That is probably true. But we shouldn’t forget that these people can do these things often because they are supported by a large number of people who do the mundane tasks that need to be done.
The keyword "impactful engineering" needs some clarification though.
It does not mean there's a 100x guy walking around the office while everyone is slacking off.
A specific proof of concept hacked together by a guy in a week might eventually become the company's flagship product. That's impact. However, the thing needs to be rewritten from scratch to become production ready or even deployable, and that takes far more work that does not fit the definition of "impactful".
I personally know a principal engineer of a FANG which single-handedly wrote the proof of concepts of more than a few projects that thousands of users use every single day. From his own words following one of his recent presentations, "this needs to be rewritten from scratch as this would get me rejected from our job interviews".
A surgical ten lines of code across 5 services can absolutely create billions of dollars out of thin air. The combination of technical, political and domain expertise required for such changes is relatively rare.
(I mean political in the purest, non-controversial sense, i.e. the communication skills to answer objections and acquire group consensus on the required change.)
Meta-meta-question: assuming that it does, how does the line get described (let alone drawn) dividing "this work contributes to identifying the 1%" from "this is a waste of time"?
(Insert something about gradient descent and local vs global maximums here)
I'll call this a genuine question, I could definitely use some refinement of my own optimization of this problem space (and not wind up in micro-optimized dead ends etc).
If the payoff in the 1% case is high enough, then you don't have to know beforehand! Just do all 100 changes and the one winner pays for all the rest.
It's all a numbers game. The median member of your kernel team, the median fire extinguisher, the median link to a sales web page, the median joist in a floor, all will do nothing of note. But if you distribute the resources properly they will hopefully be where they are needed to generate a positive ROI that pays for the overall system. If you zoom in too much or too little it all looks silly.
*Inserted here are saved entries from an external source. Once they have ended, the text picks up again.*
Simulation summary

r2SCAN meta-GGA predicts that SrCu4Ag (Cmmm) has an imaginary dielectric function ε_2 (interband only) at 3 eV of 6.3 and an imaginary dielectric function ε_2 (interband only) at 5 eV of 3.8.
r2SCAN meta-GGA predicts that ScCu2Ga2 (P4/nmm) has an imaginary dielectric function ε_2 (interband only) at 0.5 eV of 46, an imaginary dielectric function ε_2 (interband only) at 0.75 eV of 43, an imaginary dielectric function ε_2 (interband only) at 1 eV of 29, an imaginary dielectric function ε_2 (interband only) at 1.25 eV of 21, an imaginary dielectric function ε_2 (interband only) at 1.5 eV of 14 and an imaginary dielectric function ε_2 (interband only) at 2 eV of 11.
r2SCAN meta-GGA predicts that Y2Rh3ZnSi4 (P-4m2) has an imaginary dielectric function ε_2 (interband only) at 0.5 eV of 81, an imaginary dielectric function ε_2 (interband only) at 0.75 eV of 50, an imaginary dielectric function ε_2 (interband only) at 1 eV of 33, an imaginary dielectric function ε_2 (interband only) at 1.25 eV of 22, an imaginary dielectric function ε_2 (interband only) at 1.5 eV of 16 and an imaginary dielectric function ε_2 (interband only) at 2 eV of 11.
r2SCAN meta-GGA gives BaMg2In (P4/nmm) an imaginary dielectric function ε_2 (interband only) at 0.5 eV of 22, an imaginary dielectric function ε_2 (interband only) at 0.75 eV of 34, an imaginary dielectric function ε_2 (interband only) at 1 eV of 40, an imaginary dielectric function ε_2 (interband only) at 1.25 eV of 28, an imaginary dielectric function ε_2 (interband only) at 1.5 eV of 29 and an imaginary dielectric function ε_2 (interband only) at 2 eV of 18.
r2SCAN meta-GGA predicts that Ta3V3C (Fd-3m) has an imaginary dielectric function ε_2 (interband only) at 0.5 eV of 81, an imaginary dielectric function ε_2 (interband only) at 0.75 eV of 60, an imaginary dielectric function ε_2 (interband only) at 1 eV of 55, an imaginary dielectric function ε_2 (interband only) at 1.25 eV of 31, an imaginary dielectric function ε_2 (interband only) at 1.5 eV of 30 and an imaginary dielectric function ε_2 (interband only) at 2 eV of 33.
r2SCAN meta-GGA predicts that L12 TiPt3 (Pm-3m) has an imaginary dielectric function ε_2 (interband only) at 0.5 eV of 18, an imaginary dielectric function ε_2 (interband only) at 0.75 eV of 33, an imaginary dielectric function ε_2 (interband only) at 1 eV of 39, an imaginary dielectric function ε_2 (interband only) at 1.25 eV of 30, an imaginary dielectric function ε_2 (interband only) at 1.5 eV of 28 and an imaginary dielectric function ε_2 (interband only) at 2 eV of 46.
r2SCAN meta-GGA gives Y3P2Se (P-3m1) an imaginary dielectric function ε_2 (interband only) at 3 eV of 6.6 and an imaginary dielectric function ε_2 (interband only) at 5 eV of 8.5.
r2SCAN meta-GGA predicts that V4Cr (R-3m) has an imaginary dielectric function ε_2 (interband only) at 0.5 eV of 99, an imaginary dielectric function ε_2 (interband only) at 0.75 eV of 49, an imaginary dielectric function ε_2 (interband only) at 1 eV of 36, an imaginary dielectric function ε_2 (interband only) at 1.25 eV of 29, an imaginary dielectric function ε_2 (interband only) at 1.5 eV of 24 and an imaginary dielectric function ε_2 (interband only) at 2 eV of 23.
r2SCAN meta-GGA predicts that CaAu2ZnGa (I-4m2) has an imaginary dielectric function ε_2 (interband only) at 0.5 eV of 77, an imaginary dielectric function ε_2 (interband only) at 0.75 eV of 38, an imaginary dielectric function ε_2 (interband only) at 1 eV of 39, an imaginary dielectric function ε_2 (interband only) at 1.25 eV of 24, an imaginary dielectric function ε_2 (interband only) at 1.5 eV of 18 and an imaginary dielectric function ε_2 (interband only) at 2 eV of 14.
r2SCAN meta-GGA gives Ti4RhGa3 (P4/mmm) an imaginary dielectric function ε_2 (interband only) at 0.5 eV of 56, an imaginary dielectric function ε_2 (interband only) at 0.75 eV of 50, an imaginary dielectric function ε_2 (interband only) at 1 eV of 39, an imaginary dielectric function ε_2 (interband only) at 1.25 eV of 34, an imaginary dielectric function ε_2 (interband only) at 1.5 eV of 31 and an imaginary dielectric function ε_2 (interband only) at 2 eV of 24.
r2SCAN meta-GGA gives MgNb4Pt5 (P4/mmm) an imaginary dielectric function ε_2 (interband only) at 3 eV of 16 and an imaginary dielectric function ε_2 (interband only) at 5 eV of 12.
r2SCAN meta-GGA predicts that Ag2ScSn3Se6 (C2/m) has an imaginary dielectric function ε_2 (interband only) at 3 eV of 18 and an imaginary dielectric function ε_2 (interband only) at 5 eV of 8.7.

You need a bench. Some of the brilliant folks who are great at pushing through problems are awful and maintenance and sustainment. I worked for a bit in a SWAT engineering team tasked with addressing crisis problems or emergency response. If you don’t have people you’re developing on the bench, you won’t be able to respond to those types of things and will get bogged down with tech debt.
I was a faux “10x” person because I had license to break the rules to get shit done - because the value of what we were doing was higher than the cost of cleaning up the mess. (Not because of any brilliance on my or the teams part) We did two years worth of work in a month, but it’s still being refactored 3 years later.